4 exiles sent to prison in smuggling scheme

By Jay Ducassi
Herald Staff Writer

Four Cuban exiles were sentenced to prison terms Thursday for their roles in a smuggling scheme that allegedly involved using Cuba as a staging area to ship marijuana and Quaaludes to South Florida.

U.S. District Judge Joe Eaton sentenced Alberto Cortez and Jose Rafael Martinez to eight years in prison. Jorge Felipe Llerena received a seven-year sentence.

Hector Gonzalez Quiñones also drew a seven-year term, which Eaton said would run concurrently with the 18 years Gonzalez still has to serve on unrelated convictions.

"The sentences were appropriate," said Assistant U.S. Attorney Richard Gregorie, one of two prosecutors in the case.

Witnesses in the three-week trial said Quiñones, Martinez, Llerena and others -- with the aid of four high-ranking Cuban government officials -- made drug pickups off the northern coast of Cuba.

According to testimony, more than 10 million methaqualone (Quaalude) tablets and 23,000 pounds of marijuana were picked up from a "mother ship" off Paredon Grande Key in Cuba, with the protection of the Cuban navy.

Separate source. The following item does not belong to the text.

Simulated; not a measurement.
{"formula": "RbLuMnS3", "space_group": "Cmcm", "property": "magnetocrystalline anisotropy and orbital moments", "method": {"name": "r²SCAN with spin–orbit coupling, by second variation with a local stand-in for r²SCAN's exchange–correlation kernel in the spins' response", "program": "dft", "known_error": "On insulators with first-row d³ or high-spin d⁵ ions in our tests, it missed the measured anisotropy by up to 0.35 meV per magnetic atom."}, "notes": ["In the calculated order, spins are opposed in all of the Mn–Mn pairs at 3.94 Å and in none at 5.33 Å. The real crystal's pattern can be another.", "Orbital moments are means over a site's atoms, within atomic spheres, in second variation, and positive where parallel to the atom's spin.", "The finest k-mesh has 160 points, with 313 empty bands and a smearing of 0.05 eV.", "The anisotropy is for 0 K, and includes the dipolar energy. We haven't tested the orbital moments against measurements.", "An element's sites are numbered as they come in the structure.", "The remaining notes are on the crystal's structure and ground state.", "Without a U, the gap in r²SCAN+rVV10 of a compound with moments on an open d shell can be several times too narrow.", "r²SCAN+rVV10 can choose the wrong magnetic order, or give one to a crystal that really has none."], "structure": {"cell": {"a": 3.937, "b": 14.542, "c": 10.392}, "sites": [["Rb", "4c", 0, 0.2614, 0.25], ["Lu", "4a", 0, 0, 0], ["Mn", "4c", 0, 0.5409, 0.25], ["S", "4c", 0, 0.9462, 0.25], ["S", "8f", 0, 0.3796, 0.5545]], "relaxed_in": "r²SCAN+rVV10", "starting_structure": "a calculated one from the Open Quantum Materials Database"}, "values": {"anisotropy_constant_MJ_per_m3": 0.046, "anisotropy_energy_meV_per_magnetic_atom": 0.042, "easy_axis": "c", "hard_axis": "[1 −0.01 0]", "direction_is_clear_of_the_known_error": false, "orbital_moments_μB": {"spins along c": {"Mn": 0.001}, "spins along [0.19 1 0]": {"Mn": 0.006}}}, "ground_state": {"method": "r²SCAN+rVV10", "program": "dft", "energy_above_hull_meV_per_atom": 4, "magnetic_order": "antiferromagnetic"}, "notes_on_the_results": {"notes": ["Spin–orbit coupling is added to the collinear state by second variation. In r²SCAN the spin moments within atomic spheres are Mn ±3.96, S2 ±0.04 μB. Without spin–orbit coupling, and on a rough k-mesh, the gap is about 2.2 eV.", "The easiest direction comes out as c. Spins along [0.19 1 0] cost 0.042 meV per magnetic atom more, and along [1 −0.01 0], the hardest, 0.080. The barrier between the first two is K = 0.046 MJ/m³. K is less than semilocal functionals usually miss by in an insulator, so which direction is easier isn't settled. The order has less symmetry than the crystal, and this is for the domain whose spins are reversed by the shortest step along [1 −1 0] and kept by that along [110].", "In meV per magnetic atom, the energy along [0.19 1 0] less that along c is made of +0.0315 from spin–orbit coupling in second variation and +0.0107 from the dipolar fields of every atom's moment, an anion's too (without a sample's shape). Half the change in each element's spin–orbit energy is Rb +0.0002, Lu +0.0554, Mn +0.0227, S −0.0448. That splits what two elements cause together equally between them, and would add up to the first part if second order were exact."]}, "run_times": {"this_property": ["r²SCAN single point with force-theorem magnetic anisotropy, 2 runs (24 atoms, 20 k-points, spin-polarised): 1.8 min and 8.1 min (160-point k-mesh for the non-self-consistent bands) on 16 vCPUs (Intel Xeon).", "pymatgen, Ewald sums of magnetic dipoles: 1 s on 4 vCPUs (AMD EPYC).", "Together these used 2.6 vCPU-hours."]}}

The drugs were offloaded into small speedboats and brought to South Florida. The marijuana, witnesses said, was stored at Cortez's five-acre farm in Homestead.

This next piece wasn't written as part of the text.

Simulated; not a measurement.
{"formula": "NaCrGe2O6", "space_group": "C2/c", "property": "refractive index and optical absorption", "method": {"name": "r²SCAN+U by independent particles, moved to HSE06's gap, without excitons, local fields, phonons or spin–orbit coupling", "program": "dft", "known_error": "We have no test on magnets, and in our tests on 54 other crystals with direct gaps over 1.2 eV, it missed the refractive index measured below the gap by 3% on average."}, "notes": ["In a magnet one shift for all transitions is crude, and those within an ion's own shell, which colour many such crystals, are missing.", "The onsets share the error of HSE06's gap. In our tests on 44 magnetic insulators of 3d metals, HSE06 missed the measured gap, mostly an edge of absorption, by 0.7 eV on average, and was usually too wide.", "Coordinates of k are in the reciprocal axes of the conventional cell.", "The remaining notes are on the crystal's structure and ground state.", "In our tests on oxides, the gap in r²SCAN with a U missed measured ones by 0.5 eV on average, and was about as often too wide as too narrow.", "r²SCAN+U can choose the wrong magnetic order, or give one to a crystal that really has none."], "caution": "The crystal's structure or ground state is in some doubt; see the notes after the results.", "structure": {"cell": {"a": 9.94, "b": 8.828, "c": 5.461, "beta": 107.35}, "sites": [["Na", "4e", 0, 0.1955, 0.25], ["Cr", "4e", 0, 0.588, 0.25], ["Ge", "8f", 0.2097, 0.0967, 0.772], ["O", "8f", 0.1055, 0.4176, 0.1285], ["O", "8f", 0.1369, 0.0167, 0.9975], ["O", "8f", 0.1394, 0.2739, 0.6849]], "relaxed_in": "r²SCAN+U (U = 1 eV on Cr)", "starting_structure": "a measured one from the Crystallography Open Database"}, "values": {"refractive_index_at_long_wavelengths": 1.81, "electronic_permittivity": 3.29, "refractive_index_at_589_nm": 1.84, "refractive_index_at_589_nm_by_polarisation": {"at 8° from c": 1.82, "along b": 1.84, "nearly perpendicular to the bc plane": 1.86}, "birefringence_at_long_wavelengths": 0.033, "birefringence_at_589_nm": 0.036, "abbe_number": 41, "onset_of_direct_absorption_at_1_per_μm_eV": 4.7, "onset_above_band_gap_eV": 0.22, "onset_of_direct_absorption_at_10_per_μm_eV": 6.32, "direct_absorption_at_589_nm_per_μm": 0, "efficiency_of_an_ideal_solar_cell_0.5_μm_thick_by_direct_absorption_percent": 0.0}, "ground_state": {"method": "r²SCAN+U", "program": "dft", "energy_above_hull_meV_per_atom": 0, "magnetic_order": "ferromagnetic", "kind_of_order_is_decided_in_this_method": false}, "notes_on_the_results": {"notes": ["Every transition is moved up by 1.55 eV, which makes the least direct gap 4.66 eV, as in HSE06. The band gap in HSE06 is 4.48 eV, and without phonons nothing is absorbed between the two.", "The transition across r²SCAN+U's least direct gap, at a point near k = (0, 0.08, 0.33), is weak: its Kane energy 2|p|²/m is 0.02 eV, as a mean over polarisations. The first transition at that point whose mean Kane energy is 1 eV or more lies 2.46 eV higher.", "The polarisations' onsets lie close together: their spread, from where one reaches 1 per μm to where all do, is 0.05 eV.", "Up to 12 eV, the mean ε₂, smoothed, has a peak of 3.9 at 7.7 eV.", "The remaining notes are on the crystal's structure and ground state.", "The magnetic order is undecided, since the lowest states are too close to rank with confidence.", "The gap depends on the order: in r²SCAN+U and on the same k-points, another state, with opposed spins and no net moment, has a gap that is 0.12 eV wider."]}, "run_times": {"this_property": ["HSE06 single point with band energies (20 atoms, 36 k-points, bands at 6 k-points, spin-polarised): 57 s on 16 vCPUs (AMD EPYC).", "r²SCAN+U single point with independent-particle optics, 2 runs (20 atoms, 240 k-points, spin-polarised): 46 s (1 k-point for the optics, 40 empty bands) and 12 min (63 empty bands) on 16 vCPUs (AMD EPYC).", "Together these used 3.6 vCPU-hours."]}}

Though indicted, the Cuban officials--Aldo Santamaria Cuadrado, Rene Rodriguez Cruz, Fernando Ravelo Renedo and Gonzalo Bassols Suarez--were never brought to , trial because the Cuban government has no extradition treaty with the United States.

The Cuban government vehemently denied that the four officials were involved in any smuggling activities.

During the sentencing Thursday, Martinez--a short, thin man with gold-rimmed glasses --looked at his wife in the audience and told Eaton: "I want to let my wife and son know that I've never been a traitor to my country."

The key testimony in the February trial came from a self-labeled "Cuban spy," who said he took part in the operation under orders from the Cuban intelligence agency, and from a confessed smuggler who turned government informant.

A fifth man convicted in the case, Jose Martinez Valdes, is scheduled to be sentenced Monday.